_Aim of the task_: Your task is to quote the records from their first line through the line containing "of 3.441 km/s.", with nothing added or left out.

[Source data]
Simulation summary

Au2In3 in P6_3/mmc / r2SCAN meta-GGA / DOS near E_F (about ±0.2 eV): 0.349 states/eV per atom
CdI2 in P-3m1, Zn substituting for Cd (site 3 of 3), 1 in 12 / HSE06+D3(BJ) / calculated largest gap near E_F: 3.156 eV / calculated gap between the highest occupied and lowest unoccupied levels: 3.156 eV; vs experiment: CdI2 (4-layer polytype, P-3m1): band gap 3.1 eV (film, 150 nm, 295 K, optical absorption)
Mg2Pt4AlSi3 in P-4m2, neutral Al_Mg defect, 40-atom supercell, referenced to the pure elements / DFT (PBEsol) / ΔE_f: 0.96 eV
Ba2Ti2O5 in P4/mmm, neutral Ba_Ti defect, supercell of 36 atoms / DFT (PBEsol) / DOS near E_F (about ±0.4 eV): 0.332 states/eV per atom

Calculated properties

Calculations on monoclinic CdHgZn<sub>2</sub>Te<sub>2</sub>Se<sub>2</sub> (Cm, monoclinic) with PBEsol yield a Hill-averaged shear modulus G<sub>H</sub> of 18.48 GPa, an isotropic Young's modulus in the Voigt–Reuss–Hill (VRH) scheme of 49.40 GPa, a highest zone-center phonon frequency of the computed cell of 208.7 cm^-1, a mixing energy relative to CdHgZn<sub>2</sub>Te<sub>4</sub> and CdHgZn<sub>2</sub>Se<sub>4</sub> in the Cm structure of 11.83 meV atom⁻¹, a ν (Hill average) of 0.336 and an isotropic aggregate V<sub>P</sub> of 3.441 km/s.
With MACE-MPA-0 (machine-learned potential), we obtain for SmSb₂O₄Br (#123) a Hill-averaged shear modulus G<sub>H</sub> of 37.37 GPa, an isotropic Young's modulus in the Voigt–Reuss–Hill (VRH) scheme of 98.29 GPa, an elastic stiffness constant C<sub>11</sub> of 177.8 GPa, an elastic stiffness constant C<sub>12</sub> of 94.55 GPa, an elastic stiffness constant C<sub>13</sub> of 43.99 GPa and an elastic stiffness constant C<sub>33</sub> of 115.7 GPa.
With PBEsol, we obtain for RbAgS (P4/nmm) a Hill-averaged shear modulus G<sub>H</sub> of 14.83 GPa, an isotropic Young's modulus in the Voigt–Reuss–Hill (VRH) scheme of 38.32 GPa, an elastic stiffness constant C<sub>11</sub> of 58.62 GPa, an elastic stiffness constant C<sub>12</sub> of 14.70 GPa and an elastic stiffness constant C<sub>13</sub> of 22.02 GPa.
Calculations on orthorhombic Cs<sub>4</sub>SnPbSb<sub>4</sub> (I222, orthorhombic) with PBEsol yield a Hill-averaged shear modulus G<sub>H</sub> of 4.28 GPa, an isotropic Young's modulus in the Voigt–Reuss–Hill (VRH) scheme of 11.63 GPa, a highest zone-center phonon frequency of the computed cell of 171.0 cm^-1, a mixing energy relative to Cs<sub>2</sub>SnSb<sub>2</sub> and Cs<sub>2</sub>PbSb<sub>2</sub> in the Ibam structure of 0.366 meV atom⁻¹, a ν (Hill average) of 0.358 and an isotropic aggregate V<sub>P</sub> of 2.008 km/s.
With PBEsol, we obtain for rhombohedral magnesium hafnate (R32, rhombohedral) a Hill-averaged shear modulus G<sub>H</sub> of 87.54 GPa, an isotropic Young's modulus in the Voigt–Reuss–Hill (VRH) scheme of 221.0 GPa, an elastic stiffness constant C<sub>11</sub> of 255.5 GPa, an elastic stiffness constant C<sub>12</sub> of 127.2 GPa and an elastic stiffness constant C<sub>13</sub> of 64.40 GPa.
With EAM (force field), we obtain for rhombohedral Ti<sub>3</sub>Mg<sub>2</sub> (R-3m, rhombohedral) a Hill-averaged shear modulus G<sub>H</sub> of 21.49 GPa, an isotropic Young's modulus in the Voigt–Reuss–Hill (VRH) scheme of 60.46 GPa, an elastic stiffness constant C<sub>11</sub> of 171.3 GPa, an elastic stiffness constant C<sub>12</sub> of 85.81 GPa, an elastic stiffness constant C<sub>13</sub> of 63.36 GPa and an elastic stiffness constant C<sub>33</sub> of 206.6 GPa.
Calculations on tetragonal titanium orthosilicate (I-4m2, tetragonal) with AM05 yield a Hill-averaged shear modulus G<sub>H</sub> of 91.66 GPa, an isotropic Young's modulus in the Voigt–Reuss–Hill (VRH) scheme of 240.0 GPa, an elastic stiffness constant C<sub>11</sub> of 388.2 GPa, an elastic stiffness constant C<sub>12</sub> of 120.0 GPa and an elastic stiffness constant C<sub>13</sub> of 146.5 GPa.
Calculations on tetragonal Sc<sub>2</sub>NiAg (P4/mmm, tetragonal) with SevenNet-0 (machine-learned potential) yield a Hill-averaged shear modulus G<sub>H</sub> of 20.79 GPa, an isotropic Young's modulus in the Voigt–Reuss–Hill (VRH) scheme of 57.61 GPa, an elastic stiffness constant C<sub>11</sub> of 113.6 GPa, an elastic stiffness constant C<sub>12</sub> of 66.51 GPa, an elastic stiffness constant C<sub>13</sub> of 71.95 GPa and an elastic stiffness constant C<sub>33</sub> of 105.2 GPa.
Calculations on Tl4H4TeSe3 (P1) with SevenNet-l3i5+D3(BJ) (machine-learned potential) (remark: doubtful) yield a Hill-averaged shear modulus G<sub>H</sub> of 5.23 GPa, an isotropic Young's modulus in the Voigt–Reuss–Hill (VRH) scheme of 14.43 GPa, a highest zone-center phonon frequency of the computed cell of 4060 cm^-1, a mixing energy relative to TlHSe and TlHTe in the P-1 structure of 1.704 meV atom⁻¹, a ν (Hill average) of 0.380 and an isotropic aggregate V<sub>P</sub> of 2.074 km/s.
With PET-OMat-S (machine-learned potential), we obtain for rhombohedral CsKLiSb (R3m, rhombohedral) a Hill-averaged shear modulus G<sub>H</sub> of 3.50 GPa, an isotropic Young's modulus in the Voigt–Reuss–Hill (VRH) scheme of 8.88 GPa, an elastic stiffness constant C<sub>11</sub> of 21.07 GPa, an elastic stiffness constant C<sub>12</sub> of 8.02 GPa, an elastic stiffness constant C<sub>13</sub> of 4.11 GPa and an elastic stiffness constant C<sub>33</sub> of 3.98 GPa.
With r²SCAN, we obtain for Sc4LaBi3O12 (P1) a Hill-averaged shear modulus G<sub>H</sub> of 64.99 GPa, an isotropic Young's modulus in the Voigt–Reuss–Hill (VRH) scheme of 162.9 GPa, a highest zone-center phonon frequency of the computed cell of 682.6 cm^-1, a mixing energy relative to ScBiO<sub>3</sub> and ScLaO<sub>3</sub> in the Cc structure of 5.925 meV atom⁻¹, a ν (Hill average) of 0.253 and an isotropic aggregate V<sub>P</sub> of 5.337 km/s.
Calculations on monoclinic Na<sub>6</sub>AsPS<sub>8</sub> (Pm, monoclinic) with PBEsol yield a Hill-averaged shear modulus G<sub>H</sub> of 5.23 GPa, an isotropic Young's modulus in the Voigt–Reuss–Hill (VRH) scheme of 14.59 GPa, a highest zone-center phonon frequency of the computed cell of 543.8 cm^-1, a mixing energy relative to Na<sub>3</sub>AsS<sub>4</sub> and Na<sub>3</sub>PS<sub>4</sub> in the Pmn21 structure of 0.256 meV atom⁻¹, a ν (Hill average) of 0.396 and an isotropic aggregate V<sub>P</sub> of 3.916 km/s.
With MACE-MPA-0 (machine-learned potential), we obtain for GaGePb (R-3m) a Hill-averaged shear modulus G<sub>H</sub> of 7.76 GPa, an isotropic Young's modulus in the Voigt–Reuss–Hill (VRH) scheme of 21.71 GPa, an elastic stiffness constant C<sub>11</sub> of 37.30 GPa, an elastic stiffness constant C<sub>12</sub> of 29.64 GPa, an elastic stiffness constant C<sub>13</sub> of 35.11 GPa and an elastic stiffness constant C<sub>33</sub> of 70.10 GPa.
Calculations on tetragonal Zr<sub>2</sub>VZn (P4/mmm, tetragonal) with MACE-MPA-0 (machine-learned potential) yield a Hill-averaged shear modulus G<sub>H</sub> of 33.70 GPa, an isotropic Young's modulus in the Voigt–Reuss–Hill (VRH) scheme of 89.39 GPa, an elastic stiffness constant C<sub>11</sub> of 132.5 GPa, an elastic stiffness constant C<sub>12</sub> of 68.69 GPa, an elastic stiffness constant C<sub>13</sub> of 65.38 GPa and an elastic stiffness constant C<sub>33</sub> of 111.6 GPa.
With PET-OMat-S+D3(BJ) (machine-learned potential), we obtain for trigonal TeAsBr (P3m1, trigonal) a Hill-averaged shear modulus G<sub>H</sub> of 14.39 GPa, an isotropic Young's modulus in the Voigt–Reuss–Hill (VRH) scheme of 35.31 GPa, an elastic stiffness constant C<sub>11</sub> of 64.87 GPa, an elastic stiffness constant C<sub>12</sub> of 15.35 GPa, an elastic stiffness constant C<sub>13</sub> of 8.67 GPa and an elastic stiffness constant C<sub>33</sub> of 23.59 GPa.
Calculations on monoclinic MgAu<sub>2</sub>Al (Cm, monoclinic) with PET-OMAD-S (machine-learned potential) yield a Hill-averaged shear modulus G<sub>H</sub> of 29.41 GPa, an isotropic Young's modulus in the Voigt–Reuss–Hill (VRH) scheme of 80.48 GPa, a ν (Hill average) of 0.368, an isotropic aggregate V<sub>P</sub> of 3.573 km/s, a v<sub>t</sub> (polycrystal) of 1.633 km/s and a Debye temperature Θ<sub>D</sub> from the average sound velocity of 214.1 K.
With PET-OMat-S (machine-learned potential), we obtain for orthorhombic GaAl<sub>2</sub>Bi<sub>3</sub> (Pmn2<sub>1</sub>, orthorhombic) a Hill-averaged shear modulus G<sub>H</sub> of 20.69 GPa, an isotropic Young's modulus in the Voigt–Reuss–Hill (VRH) scheme of 52.32 GPa, a ν (Hill average) of 0.264, an isotropic aggregate V<sub>P</sub> of 3.237 km/s, a v<sub>t</sub> (polycrystal) of 1.832 km/s and a Debye temperature Θ<sub>D</sub> from the average sound velocity of 187.8 K.
With PBEsol, we obtain for hexagonal KGaSi (P6<sub>3</sub>/mmc, hexagonal) a Hill-averaged shear modulus G<sub>H</sub> of 26.14 GPa, an isotropic Young's modulus in the Voigt–Reuss–Hill (VRH) scheme of 63.04 GPa, an elastic stiffness constant C<sub>11</sub> of 118.7 GPa, an elastic stiffness constant C<sub>12</sub> of 29.61 GPa and an elastic stiffness constant C<sub>13</sub> of 5.30 GPa.
Calculations on Ag2CuAsO4 (P1) with SevenNet-0 (machine-learned potential) yield a Hill-averaged shear modulus G<sub>H</sub> of 15.04 GPa, an isotropic Young's modulus in the Voigt–Reuss–Hill (VRH) scheme of 41.72 GPa, a ν (Hill average) of 0.387, an isotropic aggregate V<sub>P</sub> of 3.665 km/s, a v<sub>t</sub> (polycrystal) of 1.575 km/s and a Debye temperature Θ<sub>D</sub> from the average sound velocity of 218.2 K.
With PBEsol, we obtain for orthorhombic Mg<sub>4</sub>BeSe<sub>2</sub>Te<sub>3</sub> (Imm2, orthorhombic) a Hill-averaged shear modulus G<sub>H</sub> of 15.69 GPa, an isotropic Young's modulus in the Voigt–Reuss–Hill (VRH) scheme of 42.12 GPa, a ν (Hill average) of 0.342, an isotropic aggregate V<sub>P</sub> of 4.128 km/s and a v<sub>t</sub> (polycrystal) of 2.022 km/s.
With SevenNet-l3i5 (machine-learned potential), we obtain for tetragonal Mg<sub>3</sub>ZnSe<sub>4</sub> (P4/mmm, tetragonal) a Hill-averaged shear modulus G<sub>H</sub> of 33.30 GPa, an isotropic Young's modulus in the Voigt–Reuss–Hill (VRH) scheme of 85.64 GPa, an elastic stiffness constant C<sub>11</sub> of 112.5 GPa, an elastic stiffness constant C<sub>12</sub> of 39.69 GPa, an elastic stiffness constant C<sub>13</sub> of 47.49 GPa and an elastic stiffness constant C<sub>33</sub> of 105.6 GPa.
Calculations on monoclinic lithium platinate (C2/m, monoclinic) with SevenNet-l3i5 (machine-learned potential) yield a Hill-averaged shear modulus G<sub>H</sub> of 42.32 GPa, an isotropic Young's modulus in the Voigt–Reuss–Hill (VRH) scheme of 110.9 GPa, a ν (Hill average) of 0.310, an isotropic aggregate V<sub>P</sub> of 4.577 km/s, a v<sub>t</sub> (polycrystal) of 2.403 km/s and a Debye temperature Θ<sub>D</sub> from the average sound velocity of 375.1 K.
With PET-OMAD-S (machine-learned potential), we obtain for tetragonal ScTiCu<sub>4</sub>ZnAl (P4/mmm, tetragonal) a Hill-averaged shear modulus G<sub>H</sub> of 47.62 GPa, an isotropic Young's modulus in the Voigt–Reuss–Hill (VRH) scheme of 125.9 GPa, an elastic stiffness constant C<sub>11</sub> of 208.2 GPa, an elastic stiffness constant C<sub>12</sub> of 43.16 GPa, an elastic stiffness constant C<sub>13</sub> of 103.1 GPa and an elastic stiffness constant C<sub>33</sub> of 147.5 GPa.
With PET-MAD-S 1.6 (machine-learned potential), we obtain for HfTaNbMo3 (Cmm2) a Hill-averaged shear modulus G<sub>H</sub> of 59.03 GPa, an isotropic Young's modulus in the Voigt–Reuss–Hill (VRH) scheme of 157.2 GPa, a ν (Hill average) of 0.331, an isotropic aggregate V<sub>P</sub> of 4.438 km/s, a v<sub>t</sub> (polycrystal) of 2.229 km/s and a Debye temperature Θ<sub>D</sub> from the average sound velocity of 288.1 K.
Calculations on In2HgTe2 (P21/m) with PET-OMat-S (machine-learned potential) yield a Hill-averaged shear modulus G<sub>H</sub> of 7.00 GPa, an isotropic Young's modulus in the Voigt–Reuss–Hill (VRH) scheme of 18.92 GPa, a ν (Hill average) of 0.352, an isotropic aggregate V<sub>P</sub> of 2.107 km/s, a v<sub>t</sub> (polycrystal) of 1.008 km/s and a Debye temperature Θ<sub>D</sub> from the average sound velocity of 105.1 K.
Calculations on monoclinic AlSbSe<sub>3</sub> (C2/m, monoclinic) with MACE-MPA-0+D3(BJ) (machine-learned potential) yield a Hill-averaged shear modulus G<sub>H</sub> of 10.37 GPa, an isotropic Young's modulus in the Voigt–Reuss–Hill (VRH) scheme of 27.38 GPa and a ν (Hill average) of 0.321.
With PBEsol+D3(BJ)+SOC, we obtain for tetragonal SrLu<sub>2</sub>S<sub>2</sub>H<sub>4</sub> (I4/mmm, tetragonal) a Hill-averaged shear modulus G<sub>H</sub> of 63.33 GPa, an isotropic Young's modulus in the Voigt–Reuss–Hill (VRH) scheme of 151.8 GPa, an elastic stiffness constant C<sub>11</sub> of 173.9 GPa, an elastic stiffness constant C<sub>12</sub> of 38.42 GPa, an elastic stiffness constant C<sub>13</sub> of 49.15 GPa and an elastic stiffness constant C<sub>33</sub> of 135.9 GPa.
With PET-OMAD-S (machine-learned potential), we obtain for orthorhombic Pb<sub>3</sub>ZnSTeSe<sub>2</sub> (Amm2, orthorhombic) a Hill-averaged shear modulus G<sub>H</sub> of 13.06 GPa, an isotropic Young's modulus in the Voigt–Reuss–Hill (VRH) scheme of 34.00 GPa, a highest zone-center phonon frequency of the computed cell of 223.7 cm^-1, a ν (Hill average) of 0.302, an isotropic aggregate V<sub>P</sub> of 2.510 km/s and a v<sub>t</sub> (polycrystal) of 1.337 km/s.
With SevenNet-l3i5 (machine-learned potential), we obtain for Ti4C2GeSn (P-6m2) a Hill-averaged shear modulus G<sub>H</sub> of 63.48 GPa, an isotropic Young's modulus in the Voigt–Reuss–Hill (VRH) scheme of 164.0 GPa, an elastic stiffness constant C<sub>11</sub> of 231.1 GPa, an elastic stiffness constant C<sub>12</sub> of 91.89 GPa, an elastic stiffness constant C<sub>13</sub> of 80.14 GPa and an elastic stiffness constant C<sub>33</sub> of 216.2 GPa.
With SevenNet-0 (machine-learned potential), we obtain for monoclinic Zn<sub>5</sub>S<sub>4</sub>Se (Cm, monoclinic) a Hill-averaged shear modulus G<sub>H</sub> of 28.93 GPa, an isotropic Young's modulus in the Voigt–Reuss–Hill (VRH) scheme of 76.05 GPa, a ν (Hill average) of 0.314, an isotropic aggregate V<sub>P</sub> of 5.013 km/s, a v<sub>t</sub> (polycrystal) of 2.610 km/s and a Debye temperature Θ<sub>D</sub> from the average sound velocity of 315.8 K.
Calculations on monoclinic Ti<sub>3</sub>TaAl<sub>4</sub> (C2/m, monoclinic) with PET-OMAD-S (machine-learned potential) yield a Hill-averaged shear modulus G<sub>H</sub> of 68.09 GPa, an isotropic Young's modulus in the Voigt–Reuss–Hill (VRH) scheme of 170.9 GPa, a ν (Hill average) of 0.255, an isotropic aggregate V<sub>P</sub> of 6.050 km/s, a v<sub>t</sub> (polycrystal) of 3.469 km/s and a Debye temperature Θ<sub>D</sub> from the average sound velocity of 456.6 K.
Calculations on CuAu-ordered copper indium sulfide with LDA yield a Hill-averaged shear modulus G<sub>H</sub> of 28.62 GPa, an isotropic Young's modulus in the Voigt–Reuss–Hill (VRH) scheme of 77.19 GPa, an elastic stiffness constant C<sub>11</sub> of 136.2 GPa, an elastic stiffness constant C<sub>12</sub> of 46.75 GPa, an elastic stiffness constant C<sub>13</sub> of 72.40 GPa and an elastic stiffness constant C<sub>33</sub> of 108.3 GPa.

_The answer_:
Simulation summary

Au2In3 in P6_3/mmc / r2SCAN meta-GGA / DOS near E_F (about ±0.2 eV): 0.349 states/eV per atom
CdI2 in P-3m1, Zn substituting for Cd (site 3 of 3), 1 in 12 / HSE06+D3(BJ) / calculated largest gap near E_F: 3.156 eV / calculated gap between the highest occupied and lowest unoccupied levels: 3.156 eV; vs experiment: CdI2 (4-layer polytype, P-3m1): band gap 3.1 eV (film, 150 nm, 295 K, optical absorption)
Mg2Pt4AlSi3 in P-4m2, neutral Al_Mg defect, 40-atom supercell, referenced to the pure elements / DFT (PBEsol) / ΔE_f: 0.96 eV
Ba2Ti2O5 in P4/mmm, neutral Ba_Ti defect, supercell of 36 atoms / DFT (PBEsol) / DOS near E_F (about ±0.4 eV): 0.332 states/eV per atom

Calculated properties

Calculations on monoclinic CdHgZn<sub>2</sub>Te<sub>2</sub>Se<sub>2</sub> (Cm, monoclinic) with PBEsol yield a Hill-averaged shear modulus G<sub>H</sub> of 18.48 GPa, an isotropic Young's modulus in the Voigt–Reuss–Hill (VRH) scheme of 49.40 GPa, a highest zone-center phonon frequency of the computed cell of 208.7 cm^-1, a mixing energy relative to CdHgZn<sub>2</sub>Te<sub>4</sub> and CdHgZn<sub>2</sub>Se<sub>4</sub> in the Cm structure of 11.83 meV atom⁻¹, a ν (Hill average) of 0.336 and an isotropic aggregate V<sub>P</sub> of 3.441 km/s.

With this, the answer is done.